Rivard rallied a team of volunteers and everyone pitched in to purchase baskets, clear fairways, and bring a course to life at the KSU research station. The effort of the volunteers is something Rivard is very proud of and something that makes Spoon Creek so unique.
"We have a bunch of guys that come out here and mow and weed and chainsaw simply because they love the place," Rivard said.
The course needs to be maintained because the layout is completely wooded. Some fairways are more open than others, but all require some form of technical approach to the green through trees. A handful of holes play over and alongside the course's namesake, Spoon Creek, which adds a small water element to the property.

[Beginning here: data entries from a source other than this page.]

Relaxed structures from a DFT study of a free-standing (101) film of 6 cation layers cut from polar orthorhombic (Pca21) ZrO2; polar axis c, with 1 × (F⁻ added on the positive face and O replaced by F on the negative face) per 37 Å² cell

They can include metastable forms, forms that only their symmetry keeps from distorting, and reference structures, such as a clean host or a free molecule. Many lattices were held, and may come from another functional. Learned potentials proposed many of the starting structures, and made any amorphous part.

A film (2 F, 23 O and 12 Zr atoms), relaxed in r2SCAN+rVV10:
37
Lattice="5.0622 0 0 0 7.3253 0 0 0 26.5" pbc="T T F"
F 0.416 0.447 6.996
O 2.64 5.769 8.309
O 2.336 2.147 8.464
Zr 1.421 4.078 8.541
Zr 1.497 0.198 8.594
O 4.614 3.545 8.737
O 0.399 5.941 9.354
Zr 3.742 2.251 10.117
O 0.407 1.185 10.185
O 2.83 0.19 10.296
O 2.256 3.958 10.309
Zr 3.755 5.581 10.315
O 4.641 3.934 11.308
Zr 1.388 0.293 11.947
O 2.749 2.095 12.023
O 2.332 5.63 12.142
O 4.719 6.554 12.07
Zr 1.339 3.733 12.299
O 0.382 1.94 12.932
O 2.362 0.215 13.804
Zr 3.716 5.753 13.761
Zr 3.731 1.809 13.978
O 2.793 3.738 14.037
O 0.394 4.614 14.004
O 4.699 0.029 14.721
Zr 1.455 3.883 15.706
O 2.668 5.75 15.689
O 2.304 1.835 15.759
O 4.836 2.562 15.807
Zr 1.237 7.282 15.969
O 0.366 5.34 16.679
Zr 3.6 1.899 17.3
O 4.972 0.406 17.506
O 2.831 3.815 17.487
O 2.504 0.168 17.706
Zr 3.742 5.845 17.654
F 4.062 5.445 19.504

A film (2 F, 23 O and 12 Zr atoms), relaxed in r2SCAN+rVV10:
37
Lattice="5.0622 0 0 0 7.3253 0 0 0 25.9" pbc="T T F"
O 1.848 5.964 6.996
F 4.491 0.99 7.412
O 2.067 2.285 7.758
Zr 1.238 4.3 7.925
Zr 1.285 0.352 7.979
O 4.382 3.904 8.143
O 0.498 6.095 9.102
Zr 3.651 2.294 9.334
O 2.761 0.177 9.494
O 2.247 4.051 9.651
O 0.38 1.406 9.751
Zr 3.798 5.592 9.912
O 4.616 3.938 10.757
Zr 1.359 0.308 11.291
O 2.765 2.061 11.31
O 2.312 5.631 11.555
O 4.638 6.634 11.557
Zr 1.345 3.69 11.659
O 0.425 1.945 12.407
O 2.323 0.217 13.17
Zr 3.668 5.743 13.221
Zr 3.713 1.788 13.341
O 2.767 3.709 13.404
O 0.376 4.622 13.378
O 4.627 0.031 14.171
O 2.266 1.827 15.14
Zr 1.397 3.866 15.072
O 2.61 5.738 15.084
O 4.794 2.56 15.195
Zr 1.191 7.288 15.374
O 0.31 5.326 16.059
Zr 3.558 1.894 16.682
O 4.938 0.405 16.917
O 2.791 3.808 16.873
O 2.467 0.157 17.095
Zr 3.7 5.831 17.054
F 4.018 5.435 18.904

A film (2 F, 23 O and 12 Zr atoms), relaxed in r2SCAN+rVV10:
37
Lattice="5.0622 0 0 0 7.3253 0 0 0 26.1" pbc="T T F"
F 0.415 0.452 6.982
O 2.619 5.767 8.313
O 2.314 2.145 8.469
Zr 1.396 4.075 8.54
Zr 1.474 0.198 8.595
O 4.589 3.544 8.747
O 0.366 5.94 9.326
Zr 3.717 2.249 10.129
O 0.385 1.184 10.191
O 2.807 0.186 10.302
O 2.227 3.959 10.308
Zr 3.734 5.572 10.299
O 4.617 3.932 11.31
Zr 1.376 0.302 11.955
O 2.726 2.106 12.031
O 4.712 6.533 12.045
O 2.306 5.627 12.145
Zr 1.315 3.724 12.306
O 0.356 1.934 12.948
Zr 3.722 5.747 13.714
O 2.374 0.236 13.79
Zr 3.712 1.81 14.03
O 0.352 4.563 14.007
O 2.771 3.734 14.066
O 4.721 7.316 14.68
O 2.638 5.819 15.649
Zr 1.411 3.822 15.721
O 2.332 1.827 15.827
O 4.863 2.464 15.887
Zr 1.197 0.071 15.982
O 0.322 5.288 16.663
O 2.737 3.904 17.433
Zr 3.618 5.777 17.41
O 4.909 0.271 17.481
Zr 3.661 1.873 17.512
O 2.471 0.104 17.781
F 4.458 2.645 19.118
Relaxed structures from a DFT study of a free-standing 0.74 nm thick (111) film of NiAl (Pm-3m); 9 atomic layers, both faces Al-terminated, with 7.1 F atoms/nm² adsorbed in an ordered layer on the top face

They can include metastable forms, forms that only their symmetry keeps from distorting, and reference structures, such as a clean host or a free molecule. Many lattices were held, and may come from another functional.

A film (5 Al, 1 F and 4 Ni atoms), relaxed in PBEsol:
10
Lattice="4.0469 0 0 2.0235 3.5047 0 0 0 21.6" pbc="T T F"
Al 2.13 1.329 7.446
Ni 4.153 2.496 8.238
Al 0.107 0.164 8.921
Ni 2.132 1.339 9.906
Al 4.156 2.509 10.612
Ni 0.11 0.179 11.481
Al 2.133 1.348 12.428
Ni 4.157 2.519 12.925
Al 0.108 0.177 13.984
F 4.172 0.253 15.636

A film (5 Al, 1 F and 4 Ni atoms), relaxed in PBEsol:
10
Lattice="4.0469 0 0 2.0234 3.5047 0 0 0 21.6" pbc="T T F"
Al 2.116 1.262 7.523
Ni 4.14 2.43 8.314
Al 0.093 0.093 8.999
Ni 2.116 1.262 9.984
Al 4.14 2.43 10.688
Ni 0.093 0.093 11.556
Al 2.116 1.262 12.502
Ni 4.14 2.43 12.999
Al 0.093 0.093 14.054
F 0.093 0.093 15.708

A film (5 Al, 1 F and 4 Ni atoms), relaxed in r2SCAN:
10
Lattice="4.0469 0 0 2.0234 3.5047 0 0 0 21.6" pbc="T T F"
Al 2.116 1.262 7.525
Ni 4.14 2.43 8.311
Al 0.093 0.093 8.993
Ni 2.116 1.262 9.988
Al 4.14 2.43 10.686
Ni 0.093 0.093 11.551
Al 2.116 1.262 12.517
Ni 4.14 2.43 12.995
Al 0.093 0.093 14.059
F 0.093 0.093 15.703

Relaxed structures: TiSi5C6

One point defect at a time was put into TiSi5C6: C vacancy (site 1 of 6); C vacancy (site 5 of 6); H interstitial. The perfect cell has 48 atoms. Its lattice was held, and the atoms relaxed.

TiSi5C6 (P3m1), relaxed in PBEsol (VASP):
{"group": "P3m1", "cell": {"a": 3.108, "c": 15.427}, "sites": [["C", "1a", 0, 0, 0.1355], ["C", "1a", 0, 0, 0.6234], ["C", "1b", "1/3", "2/3", 0.2973], ["C", "1b", "1/3", "2/3", 0.9484], ["C", "1c", "2/3", "1/3", 0.4599], ["C", "1c", "2/3", "1/3", 0.7861], ["Si", "1a", 0, 0, 0.5002], ["Si", "1b", "1/3", "2/3", 0.1738], ["Si", "1b", "1/3", "2/3", 0.8266], ["Si", "1c", "2/3", "1/3", 0.3371], ["Si", "1c", "2/3", "1/3", 0.6633], ["Ti", "1a", 0, 0, 0.0022]]}

A neutral C vacancy (site 1 of 6) in TiSi5C6 (P3m1), 48-atom cell, spin-polarized, relaxed in PBEsol (VASP):
{"group": "P3m1", "cell": {"a": 6.215, "c": 15.427}, "sites": [["C", "1a", 0, 0, 0.3771], ["C", "1b", "1/3", "2/3", 0.2121], ["C", "1b", "1/3", "2/3", 0.5418], ["C", "1c", "2/3", "1/3", 0.0532], ["C", "1c", "2/3", "1/3", 0.7029], ["C", "3d", 0.0005, 0.5002, 0.3768], ["C", "3d", 0.1604, 0.3208, 0.0497], ["C", "3d", 0.1652, 0.3304, 0.7046], ["C", "3d", 0.3328, 0.1664, 0.214], ["C", "3d", 0.333, 0.1665, 0.5407], ["C", "3d", 0.5022, 0.0043, 0.8652], ["Si", "1a", 0, 0, 0.4998], ["Si", "1b", "1/3", "2/3", 0.3354], ["Si", "1b", "1/3", "2/3", 0.6649], ["Si", "1c", "2/3", "1/3", 0.1739], ["Si", "1c", "2/3", "1/3", 0.826], ["Si", "3d", 0.0002, 0.5001, 0.4999], ["Si", "3d", 0.1657, 0.3313, 0.1718], ["Si", "3d", 0.1695, 0.3391, 0.8278], ["Si", "3d", 0.3328, 0.1664, 0.3364], ["Si", "3d", 0.334, 0.167, 0.6632], ["Ti", "1a", 0, 0, 0.9838], ["Ti", "3d", 0.5002, 0.0003, 0.9996]]}

A neutral C vacancy (site 5 of 6) in TiSi5C6 (P3m1), 48-atom cell, relaxed in PBEsol (VASP):
{"group": "P3m1", "cell": {"a": 6.215, "c": 15.427}, "sites": [["C", "1a", 0, 0, 0.2146], ["C", "1b", "1/3", "2/3", 0.0526], ["C", "1b", "1/3", "2/3", 0.7022], ["C", "1c", "2/3", "1/3", 0.3772], ["C", "1c", "2/3", "1/3", 0.8612], ["C", "3d", 0.1666, 0.3332, 0.8631], ["C", "3d", 0.1666, 0.3332, 0.3773], ["C", "3d", 0.333, 0.1665, 0.7004], ["C", "3d", 0.334, 0.167, 0.0523], ["C", "3d", 0.5001, 0.0001, 0.2146], ["C", "3d", 0.5014, 0.0028, 0.5411], ["Si", "1a", 0, 0, 0.3362], ["Si", "1a", 0, 0, 0.6658], ["Si", "1b", "1/3", "2/3", 0.1731], ["Si", "1b", "1/3", "2/3", 0.8267], ["Si", "1c", "2/3", "1/3", 0.4993], ["Si", "3d", 0.0013, 0.5007, 0.6633], ["Si", "3d", 0.1723, 0.3446, 0.4991], ["Si", "3d", 0.3315, 0.1657, 0.8269], ["Si", "3d", 0.3334, 0.1667, 0.1729], ["Si", "3d", 0.5004, 0.0008, 0.3361], ["Ti", "1c", "2/3", "1/3", 0.998], ["Ti", "3d", 0.1667, 0.3334, 0.9988]]}

A neutral H interstitial in TiSi5C6 (P3m1), 48-atom cell, relaxed in PBEsol (VASP):
49
Lattice="6.2153 0 0 -3.1076 5.3826 0 0 0 15.4268" pbc="T T T"
C -0.088 1.707 0.847
C 3.099 1.77 0.784
C 1.56 4.435 0.784
C -1.535 4.46 0.772
H 5.112 1.121 0.898
Si 0.044 1.783 2.73
Si 3.132 1.78 2.661
Si -1.528 4.464 2.653
Si 1.585 4.459 2.661
C 1.592 0.873 3.296
C 4.69 0.877 3.289
C 0.03 3.579 3.296
C 3.139 3.57 3.287
Si 1.587 0.875 5.19
Si 4.689 0.876 5.184
Si 0.029 3.573 5.19
Si 3.138 3.569 5.18
C -1.524 2.671 5.793
C 1.584 2.672 5.791
C -3.078 5.363 5.793
C 0.031 5.364 5.8
Si -1.524 2.672 7.693
Si 1.585 2.673 7.69
Si -3.078 5.363 7.693
Si 0.031 5.364 7.697
C 1.584 0.879 8.307
C 4.693 0.879 8.313
C 0.031 3.569 8.307
C 3.138 3.569 8.307
Si 1.585 0.88 10.201
Si 4.693 0.878 10.209
Si 0.032 3.569 10.201
Si 3.138 3.569 10.201
C 0.034 1.777 10.814
C 3.136 1.777 10.812
C -1.522 4.467 10.803
C 1.585 4.464 10.812
Si 0.032 1.776 12.718
Si 3.133 1.775 12.717
Si -1.521 4.468 12.702
Si 1.581 4.462 12.717
C -1.525 2.674 13.285
C 1.586 2.673 13.332
C -3.076 5.361 13.285
C 0.03 5.363 13.294
Ti 4.621 2.704 15.328
Ti 3.13 5.286 15.328
Ti 1.507 2.628 15.403
Ti 0.011 5.353 15.35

The elevation changes make this course special though. Several shorter holes play much farther than their measured distance because of uphill tee shots. And the downhill drives through the trees into guarded greens give Spoon Creek a one-of-a-kind feel.
A signature hanging basket on hole 14 is the goal on one of the shortest – and toughest – holes on the course. After one of those aforementioned uphill tee shots, you line up a putt at a basket dangling about 13 feet/4 meters in the air. Once you make it in, you use a unique process to get retrieve your disc.
"To retrieve your disc, there's a chain hanging from the basket," Rivard explained. "You pull the chain down, grab your disc, and then the counterweight brings the basket back up for you."